» About this exercise: From the line with "DFT-r2SCAN predicts that Co₂TaHf₂" to the line with "DFT-r2SCAN predicts that WIrP", retype every line exactly, including those two, and leave out the rest of the data below.

» Entries shown:

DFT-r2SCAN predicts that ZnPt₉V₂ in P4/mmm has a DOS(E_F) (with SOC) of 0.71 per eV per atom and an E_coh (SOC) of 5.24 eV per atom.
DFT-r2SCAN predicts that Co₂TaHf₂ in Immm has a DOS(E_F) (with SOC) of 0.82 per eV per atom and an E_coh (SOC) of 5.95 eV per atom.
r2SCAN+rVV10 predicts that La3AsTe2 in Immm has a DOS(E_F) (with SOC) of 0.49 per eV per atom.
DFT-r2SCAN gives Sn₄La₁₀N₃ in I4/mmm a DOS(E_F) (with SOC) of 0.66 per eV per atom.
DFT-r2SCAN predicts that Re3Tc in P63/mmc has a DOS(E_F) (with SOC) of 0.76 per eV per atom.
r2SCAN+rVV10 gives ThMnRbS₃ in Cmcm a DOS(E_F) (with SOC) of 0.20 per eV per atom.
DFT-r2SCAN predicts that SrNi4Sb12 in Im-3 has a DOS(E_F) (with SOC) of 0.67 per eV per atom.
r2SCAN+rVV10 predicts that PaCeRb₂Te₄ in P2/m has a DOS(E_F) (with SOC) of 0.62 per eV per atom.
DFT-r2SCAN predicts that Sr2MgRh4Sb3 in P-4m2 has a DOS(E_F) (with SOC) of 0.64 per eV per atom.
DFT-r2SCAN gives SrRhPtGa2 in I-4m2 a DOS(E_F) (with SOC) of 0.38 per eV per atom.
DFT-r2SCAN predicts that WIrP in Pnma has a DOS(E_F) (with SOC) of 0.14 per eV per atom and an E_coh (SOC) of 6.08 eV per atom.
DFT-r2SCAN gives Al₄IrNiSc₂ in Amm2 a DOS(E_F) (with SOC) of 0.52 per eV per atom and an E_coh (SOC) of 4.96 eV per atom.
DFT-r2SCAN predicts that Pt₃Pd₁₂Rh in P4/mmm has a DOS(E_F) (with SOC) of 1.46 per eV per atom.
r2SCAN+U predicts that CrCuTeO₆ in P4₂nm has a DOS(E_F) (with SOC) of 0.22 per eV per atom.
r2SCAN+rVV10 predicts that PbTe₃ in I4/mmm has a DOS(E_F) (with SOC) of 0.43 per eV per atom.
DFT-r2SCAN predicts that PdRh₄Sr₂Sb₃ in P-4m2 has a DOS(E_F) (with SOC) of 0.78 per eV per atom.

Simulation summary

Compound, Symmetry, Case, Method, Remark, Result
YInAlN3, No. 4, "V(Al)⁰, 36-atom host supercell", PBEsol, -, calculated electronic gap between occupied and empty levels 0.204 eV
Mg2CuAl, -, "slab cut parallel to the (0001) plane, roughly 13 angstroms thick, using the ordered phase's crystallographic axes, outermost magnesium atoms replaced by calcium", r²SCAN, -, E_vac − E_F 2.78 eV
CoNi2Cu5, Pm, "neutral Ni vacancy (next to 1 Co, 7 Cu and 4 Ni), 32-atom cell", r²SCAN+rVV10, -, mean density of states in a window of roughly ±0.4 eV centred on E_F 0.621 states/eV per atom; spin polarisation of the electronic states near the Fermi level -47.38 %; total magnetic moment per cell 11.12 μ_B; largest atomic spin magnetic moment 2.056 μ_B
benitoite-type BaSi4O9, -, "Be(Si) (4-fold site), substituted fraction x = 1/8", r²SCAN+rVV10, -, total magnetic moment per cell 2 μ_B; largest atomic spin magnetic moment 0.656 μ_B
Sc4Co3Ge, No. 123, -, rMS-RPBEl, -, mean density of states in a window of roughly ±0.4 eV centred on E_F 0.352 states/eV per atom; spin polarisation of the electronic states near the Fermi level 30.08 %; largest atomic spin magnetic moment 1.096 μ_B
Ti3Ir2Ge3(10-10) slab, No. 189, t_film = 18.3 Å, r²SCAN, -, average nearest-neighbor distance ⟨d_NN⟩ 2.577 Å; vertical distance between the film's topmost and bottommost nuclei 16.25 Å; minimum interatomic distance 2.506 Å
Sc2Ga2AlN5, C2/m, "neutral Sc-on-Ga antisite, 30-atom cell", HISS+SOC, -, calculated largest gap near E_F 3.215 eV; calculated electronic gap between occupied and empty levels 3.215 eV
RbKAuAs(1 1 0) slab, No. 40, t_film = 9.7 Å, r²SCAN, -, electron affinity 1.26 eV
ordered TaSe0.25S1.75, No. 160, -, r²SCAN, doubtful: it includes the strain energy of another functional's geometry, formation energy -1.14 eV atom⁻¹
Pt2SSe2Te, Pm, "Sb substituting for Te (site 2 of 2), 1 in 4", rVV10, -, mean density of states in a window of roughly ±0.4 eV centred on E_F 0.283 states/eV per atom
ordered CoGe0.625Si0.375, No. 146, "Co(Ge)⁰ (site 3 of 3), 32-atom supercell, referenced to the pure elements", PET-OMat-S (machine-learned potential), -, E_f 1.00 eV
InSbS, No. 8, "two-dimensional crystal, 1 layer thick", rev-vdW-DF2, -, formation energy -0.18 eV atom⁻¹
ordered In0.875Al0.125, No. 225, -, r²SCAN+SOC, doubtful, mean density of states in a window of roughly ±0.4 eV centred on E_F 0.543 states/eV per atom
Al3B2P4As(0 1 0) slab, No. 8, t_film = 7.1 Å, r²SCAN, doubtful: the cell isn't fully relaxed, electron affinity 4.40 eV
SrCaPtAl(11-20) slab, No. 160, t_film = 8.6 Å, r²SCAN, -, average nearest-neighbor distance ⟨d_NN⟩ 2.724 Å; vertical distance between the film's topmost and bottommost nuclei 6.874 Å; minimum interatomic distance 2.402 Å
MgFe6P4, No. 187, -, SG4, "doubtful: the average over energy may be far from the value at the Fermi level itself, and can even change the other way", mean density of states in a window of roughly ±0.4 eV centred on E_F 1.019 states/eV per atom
==
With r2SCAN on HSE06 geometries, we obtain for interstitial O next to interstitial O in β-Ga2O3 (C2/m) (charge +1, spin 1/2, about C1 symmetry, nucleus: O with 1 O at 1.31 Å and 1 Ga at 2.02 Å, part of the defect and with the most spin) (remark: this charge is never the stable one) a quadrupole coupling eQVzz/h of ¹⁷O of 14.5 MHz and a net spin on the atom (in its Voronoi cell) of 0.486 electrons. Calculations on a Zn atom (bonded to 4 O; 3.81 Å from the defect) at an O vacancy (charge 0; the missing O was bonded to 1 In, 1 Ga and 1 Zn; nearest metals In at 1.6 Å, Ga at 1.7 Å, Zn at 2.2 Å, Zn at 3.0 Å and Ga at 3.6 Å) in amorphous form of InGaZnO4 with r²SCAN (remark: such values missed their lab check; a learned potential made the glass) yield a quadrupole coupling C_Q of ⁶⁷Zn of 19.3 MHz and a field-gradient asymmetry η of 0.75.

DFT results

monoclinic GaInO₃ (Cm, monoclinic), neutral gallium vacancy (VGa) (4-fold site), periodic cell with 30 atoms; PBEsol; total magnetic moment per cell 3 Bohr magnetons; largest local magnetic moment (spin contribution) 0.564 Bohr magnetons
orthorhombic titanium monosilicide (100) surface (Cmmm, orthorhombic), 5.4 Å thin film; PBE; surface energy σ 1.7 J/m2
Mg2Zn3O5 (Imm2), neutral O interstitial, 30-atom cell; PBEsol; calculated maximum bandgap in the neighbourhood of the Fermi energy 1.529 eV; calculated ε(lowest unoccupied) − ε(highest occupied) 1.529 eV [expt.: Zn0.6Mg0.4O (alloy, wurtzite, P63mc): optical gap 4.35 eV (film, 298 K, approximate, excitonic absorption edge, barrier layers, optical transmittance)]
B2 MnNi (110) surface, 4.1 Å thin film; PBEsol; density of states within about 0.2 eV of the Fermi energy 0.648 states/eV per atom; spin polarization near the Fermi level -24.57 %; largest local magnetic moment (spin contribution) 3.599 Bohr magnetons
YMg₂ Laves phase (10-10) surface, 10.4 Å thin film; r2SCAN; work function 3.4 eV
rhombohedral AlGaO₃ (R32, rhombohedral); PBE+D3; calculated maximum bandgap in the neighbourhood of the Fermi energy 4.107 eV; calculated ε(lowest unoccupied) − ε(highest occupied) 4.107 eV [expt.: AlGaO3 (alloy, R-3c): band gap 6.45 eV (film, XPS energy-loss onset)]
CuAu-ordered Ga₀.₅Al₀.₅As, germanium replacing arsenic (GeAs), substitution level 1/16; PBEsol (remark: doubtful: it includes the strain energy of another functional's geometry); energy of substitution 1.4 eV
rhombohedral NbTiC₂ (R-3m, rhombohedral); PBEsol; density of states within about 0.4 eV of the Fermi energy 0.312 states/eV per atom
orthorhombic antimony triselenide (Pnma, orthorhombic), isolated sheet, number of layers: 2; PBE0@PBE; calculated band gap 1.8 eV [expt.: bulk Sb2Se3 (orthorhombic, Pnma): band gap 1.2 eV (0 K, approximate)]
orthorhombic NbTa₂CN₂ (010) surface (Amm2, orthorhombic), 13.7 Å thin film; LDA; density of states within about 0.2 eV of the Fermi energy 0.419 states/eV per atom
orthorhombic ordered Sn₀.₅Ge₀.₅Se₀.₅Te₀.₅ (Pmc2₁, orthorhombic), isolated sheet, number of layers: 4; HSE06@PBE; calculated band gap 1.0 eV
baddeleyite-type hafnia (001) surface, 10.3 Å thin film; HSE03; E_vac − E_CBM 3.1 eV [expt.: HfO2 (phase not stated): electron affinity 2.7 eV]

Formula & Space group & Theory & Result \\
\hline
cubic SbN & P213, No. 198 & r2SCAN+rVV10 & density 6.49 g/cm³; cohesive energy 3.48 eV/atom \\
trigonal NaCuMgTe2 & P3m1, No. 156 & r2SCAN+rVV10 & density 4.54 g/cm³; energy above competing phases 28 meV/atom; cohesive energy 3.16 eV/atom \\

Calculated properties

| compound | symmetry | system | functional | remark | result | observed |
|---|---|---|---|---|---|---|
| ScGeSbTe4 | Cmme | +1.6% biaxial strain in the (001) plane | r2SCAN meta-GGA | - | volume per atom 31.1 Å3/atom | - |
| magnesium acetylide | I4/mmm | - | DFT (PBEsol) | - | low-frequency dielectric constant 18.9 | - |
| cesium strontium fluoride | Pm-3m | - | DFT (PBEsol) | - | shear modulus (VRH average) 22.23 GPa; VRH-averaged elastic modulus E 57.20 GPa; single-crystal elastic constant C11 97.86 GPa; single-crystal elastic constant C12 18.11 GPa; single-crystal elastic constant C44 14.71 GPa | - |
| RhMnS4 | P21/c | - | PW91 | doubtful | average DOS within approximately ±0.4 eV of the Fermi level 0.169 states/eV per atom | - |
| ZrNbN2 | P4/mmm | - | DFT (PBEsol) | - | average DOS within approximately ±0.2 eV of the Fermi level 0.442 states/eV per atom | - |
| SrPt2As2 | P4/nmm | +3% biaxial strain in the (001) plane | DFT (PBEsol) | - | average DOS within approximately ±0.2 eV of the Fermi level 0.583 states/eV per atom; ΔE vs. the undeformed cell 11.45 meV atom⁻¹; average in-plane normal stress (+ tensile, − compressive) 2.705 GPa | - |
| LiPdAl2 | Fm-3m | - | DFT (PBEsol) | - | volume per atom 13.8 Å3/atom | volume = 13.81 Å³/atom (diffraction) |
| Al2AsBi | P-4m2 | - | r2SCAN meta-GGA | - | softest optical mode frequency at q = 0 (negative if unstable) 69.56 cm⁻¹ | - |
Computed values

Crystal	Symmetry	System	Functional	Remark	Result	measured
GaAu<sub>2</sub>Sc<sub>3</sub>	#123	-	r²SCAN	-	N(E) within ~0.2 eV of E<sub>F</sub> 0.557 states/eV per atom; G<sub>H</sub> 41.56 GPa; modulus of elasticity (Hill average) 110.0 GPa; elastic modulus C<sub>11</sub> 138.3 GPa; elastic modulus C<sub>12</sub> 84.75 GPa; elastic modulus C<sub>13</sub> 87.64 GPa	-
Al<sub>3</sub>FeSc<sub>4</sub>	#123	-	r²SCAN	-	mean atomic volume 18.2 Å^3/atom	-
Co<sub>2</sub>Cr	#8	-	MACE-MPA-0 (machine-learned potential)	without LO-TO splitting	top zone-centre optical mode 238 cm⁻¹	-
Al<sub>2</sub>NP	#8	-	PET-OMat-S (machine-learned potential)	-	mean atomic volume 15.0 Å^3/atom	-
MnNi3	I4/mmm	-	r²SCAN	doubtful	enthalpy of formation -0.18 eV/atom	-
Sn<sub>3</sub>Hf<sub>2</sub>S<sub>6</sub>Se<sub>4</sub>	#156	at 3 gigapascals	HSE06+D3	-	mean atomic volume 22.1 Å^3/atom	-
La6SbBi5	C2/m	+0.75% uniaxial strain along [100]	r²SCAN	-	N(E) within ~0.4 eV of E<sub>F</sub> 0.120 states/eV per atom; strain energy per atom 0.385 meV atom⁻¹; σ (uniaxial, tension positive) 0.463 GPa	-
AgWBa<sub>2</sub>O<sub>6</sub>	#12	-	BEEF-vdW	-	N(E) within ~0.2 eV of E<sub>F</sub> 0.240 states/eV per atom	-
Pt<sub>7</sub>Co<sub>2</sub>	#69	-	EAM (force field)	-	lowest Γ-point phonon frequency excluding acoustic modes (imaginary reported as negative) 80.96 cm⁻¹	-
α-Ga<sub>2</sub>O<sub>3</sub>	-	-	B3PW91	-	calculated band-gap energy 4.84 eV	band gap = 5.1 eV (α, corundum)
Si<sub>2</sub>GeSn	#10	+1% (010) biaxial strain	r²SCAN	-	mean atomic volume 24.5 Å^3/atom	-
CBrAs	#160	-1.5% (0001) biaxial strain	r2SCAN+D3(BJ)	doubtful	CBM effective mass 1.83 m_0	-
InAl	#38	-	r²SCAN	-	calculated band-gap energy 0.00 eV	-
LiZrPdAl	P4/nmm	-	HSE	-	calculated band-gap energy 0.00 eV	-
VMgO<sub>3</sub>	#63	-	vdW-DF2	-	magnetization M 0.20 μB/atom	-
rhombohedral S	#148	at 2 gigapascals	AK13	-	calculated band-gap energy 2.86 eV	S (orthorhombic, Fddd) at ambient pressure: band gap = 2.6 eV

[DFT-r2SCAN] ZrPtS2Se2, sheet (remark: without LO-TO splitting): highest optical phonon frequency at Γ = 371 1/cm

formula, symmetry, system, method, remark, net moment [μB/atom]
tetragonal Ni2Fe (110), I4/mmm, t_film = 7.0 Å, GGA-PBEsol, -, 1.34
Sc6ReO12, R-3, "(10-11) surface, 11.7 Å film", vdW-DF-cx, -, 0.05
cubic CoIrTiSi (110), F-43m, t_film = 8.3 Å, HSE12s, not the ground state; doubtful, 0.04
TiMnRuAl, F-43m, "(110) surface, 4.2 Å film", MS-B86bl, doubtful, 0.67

» Expected answer:
DFT-r2SCAN predicts that Co₂TaHf₂ in Immm has a DOS(E_F) (with SOC) of 0.82 per eV per atom and an E_coh (SOC) of 5.95 eV per atom.
r2SCAN+rVV10 predicts that La3AsTe2 in Immm has a DOS(E_F) (with SOC) of 0.49 per eV per atom.
DFT-r2SCAN gives Sn₄La₁₀N₃ in I4/mmm a DOS(E_F) (with SOC) of 0.66 per eV per atom.
DFT-r2SCAN predicts that Re3Tc in P63/mmc has a DOS(E_F) (with SOC) of 0.76 per eV per atom.
r2SCAN+rVV10 gives ThMnRbS₃ in Cmcm a DOS(E_F) (with SOC) of 0.20 per eV per atom.
DFT-r2SCAN predicts that SrNi4Sb12 in Im-3 has a DOS(E_F) (with SOC) of 0.67 per eV per atom.
r2SCAN+rVV10 predicts that PaCeRb₂Te₄ in P2/m has a DOS(E_F) (with SOC) of 0.62 per eV per atom.
DFT-r2SCAN predicts that Sr2MgRh4Sb3 in P-4m2 has a DOS(E_F) (with SOC) of 0.64 per eV per atom.
DFT-r2SCAN gives SrRhPtGa2 in I-4m2 a DOS(E_F) (with SOC) of 0.38 per eV per atom.
DFT-r2SCAN predicts that WIrP in Pnma has a DOS(E_F) (with SOC) of 0.14 per eV per atom and an E_coh (SOC) of 6.08 eV per atom.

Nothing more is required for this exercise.